Manufacturing firms also expanded their workforce for the fifth straight month, with the pace in September being the second fastest in the last five months.
However, vendor performance deteriorated for a second consecutive month, while average lead times lengthened to its highest in six months, S&P Global said, citing shipping delays and port congestion.
“If supplies can’t be delivered, this could slow overall production as raw materials and intermediate components can’t be sourced immediately,” said ING Bank N.V. Manila Senior Economist Nicholas Antonio T. Mapa.
Still, with improved demand conditions and regardless of persistent supply chain pressures, producers reported the first rise in work outstanding since February 2016.
“That said, inflation rates remained sharp and could still be harmful to demand conditions, with firms citing rising material and energy prices, alongside an unfavorable exchange rate, which could place upward pressure on costs,” Ms. Baluch said, mentioning how production is still being impeded by supply chain issues.
The Bangko Sentral ng Pilipinas (BSP) estimated a 6.6-7.4% print in September, higher than 6.3% in August and way beyond its target of 2-4%.
A median estimate from a BusinessWorld poll of 13 analysts suggested that headline inflation will likely reach a fresh peak of 6.7% in September amid higher electricity rates and food prices, as well as the continued weakening of the peso versus the dollar.
During the data collection period of Sept. 12 to 23, S&P Global said that inflationary pressures eased, with input price inflation specifically easing to a 20-month low.
“That said, the pace of charge inflation was still historically elevated with firms choosing to pass costs on to customers,” it added.
Manufacturing firms remained positive despite supply chain disruptions, as demand conditions improved, with the degree of optimism at its peak since August 2018.
“Overall, sustained growth across the sector has meant that firms are largely optimistic in regards to expansion in output in the future,” Ms. Baluch said.

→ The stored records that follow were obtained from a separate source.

{"formula": "amorphous Sn59In33Se8 oxide", "xc": "ML-r2SCAN+rVV10", "remark": "a learned potential made the glass", "E [GPa]": 115}
{"formula": "amorphous Zn60In31Al9 oxide", "xc": "ML-r2SCAN+rVV10", "remark": "a learned potential made the glass", "E [GPa]": 100}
crystal; space group; theory; result
Cu2O(SO4) (copper(II) oxysulfate); P4_32_12; ML-HSE06, on the structure from r2SCAN+U; high-frequency relative permittivity 3.3
NaLiSb2Mo2SeO15; P1; ML-r²SCAN; electronic contribution to the dielectric constant from r2SCAN 4.1
Cu3MoO6; Pa-3; ML-HSE06; high-frequency relative permittivity 5.0
K3Cu2O4; Cmcm; ML-r²SCAN; high-frequency relative permittivity 4.0
Li4Ni3Co(PO4)4; Pm; ML-HSE06, on the structure from r2SCAN+U; high-frequency relative permittivity 2.9
CaSiTeO6; P-31c; ML-r2SCAN and HSE06; high-frequency relative permittivity 3.1
Cr(BF4)F2; C2/m; ML-r2SCAN+U and HSE06; high-frequency relative permittivity 2.2
NbMoO4; Cmmm; ML-r2SCAN+U and HSE06; high-frequency relative permittivity 6.4
CdIBr; Pnma; ML-r2SCAN and r2SCAN+rVV10; high-frequency relative permittivity 4.4
Al6In9Ga5N20; P1; ML-r²SCAN; high-frequency relative permittivity 5.9
Zn9Ga4Te11; Cm; ML-r²SCAN; high-frequency relative permittivity 10
Li7La3Cu3O3F19; Cc; ML-HSE06; high-frequency relative permittivity 2.8
Sm2O2(CN2); C2; ML-HSE06; high-frequency relative permittivity 3.8
ZnAlAsO; R3m; ML-HSE06; high-frequency relative permittivity 6.2
Cs6TiTlVW6O26; P-1; ML-r²SCAN; high-frequency relative permittivity 3.0
Cs2Ga6SiF24; P1; ML-r²SCAN; high-frequency relative permittivity 2.1
Rb3K(BF4)4; Pm; ML-r²SCAN; high-frequency relative permittivity 1.9
MgScAlTe4; I-4; ML-r²SCAN; electronic contribution to the dielectric constant from r2SCAN 6.3
Ce16Si8Se9S3O28; Cc; ML-r²SCAN; electronic contribution to the dielectric constant from r2SCAN 5.1
BaLa2ZnTe4S; I4/mcm; ML-r²SCAN; electronic contribution to the dielectric constant from r2SCAN 8
K5AgO2Se; P4/mmm; ML-r2SCANh; high-frequency relative permittivity 2.9
BaCuMgF7; P2_1/c; ML-r2SCAN and HSE06; high-frequency relative permittivity 2.6
V10Si2MoO30; C2/c; ML-r2SCAN+U and HSE06; high-frequency relative permittivity 4.3
Sr2Ce4Mn3Ge6O24; P1; ML-HSE06; high-frequency relative permittivity 4.1
CaPbS2; P-1; ML-r2SCAN and r2SCAN+rVV10; high-frequency relative permittivity 7.4
Na3PO4 (sodium orthophosphate); P-42_1c; ML-r²SCAN; electronic contribution to the dielectric constant from r2SCAN 2.3
Ca6TiMo2W6O27; P-1; ML-r2SCAN+U and PBEsol+U; high-frequency relative permittivity 5.8
CaZnIn4Ge2N8; P1; ML-r2SCANh; high-frequency relative permittivity 5.9
Th3P4-type Th3Sb4; -; ML-r²SCAN; high-frequency relative permittivity 26
MgGa6Al5Th3O24; Cm; ML-r2SCANh; high-frequency relative permittivity 3.7
LiTcO4; I41/a; ML-HSE06; high-frequency relative permittivity 3.3
Sr7ZnPt2S12; P1; ML-r²SCAN; high-frequency relative permittivity 5.9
ML-r2SCAN+rVV10 with HSE06 band edges predicts that I4/m Ti5Se4(100) on R-3c LaAlO3(10-14) (remark: this method failed a lab check) has an electron barrier of 0.88 eV.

ING’s Mr. Mapa attributed the optimism to the further reopening of the economy as the government already signaled how lockdowns are in the rear view.
However, “rising inflation could dampen demand eventually and slow PMI in the future,” he said in a Viber message. “The general consensus that recession for developed markets is around the corner is also a concern.”
In a note, Rizal Commercial Banking Corp. Chief Economist Michael L. Ricafort said that manufacturers increased their production activities amid anticipated demand in the fourth quarter due to the Christmas season, as well as the further easing of movement restrictions.
Mr. Ricafort noted, however, that the 52.9 PMI reading is still below the four-year high of 54.3 recorded in April, as the manufacturing sector is still weighed down by elevated inflation, higher interest rates, a weaker peso, and risks of a recession in the US, as well as a growth slowdown in China.
Likewise, economist John Paolo R. Rivera from the Asian Institute of Management said that increased demand as the economy reopened and the approaching holiday season drove the uptick in PMI.
“[Yet] this would put pressure on inflation if manufacturing cannot cope with demand,” he added via Viber.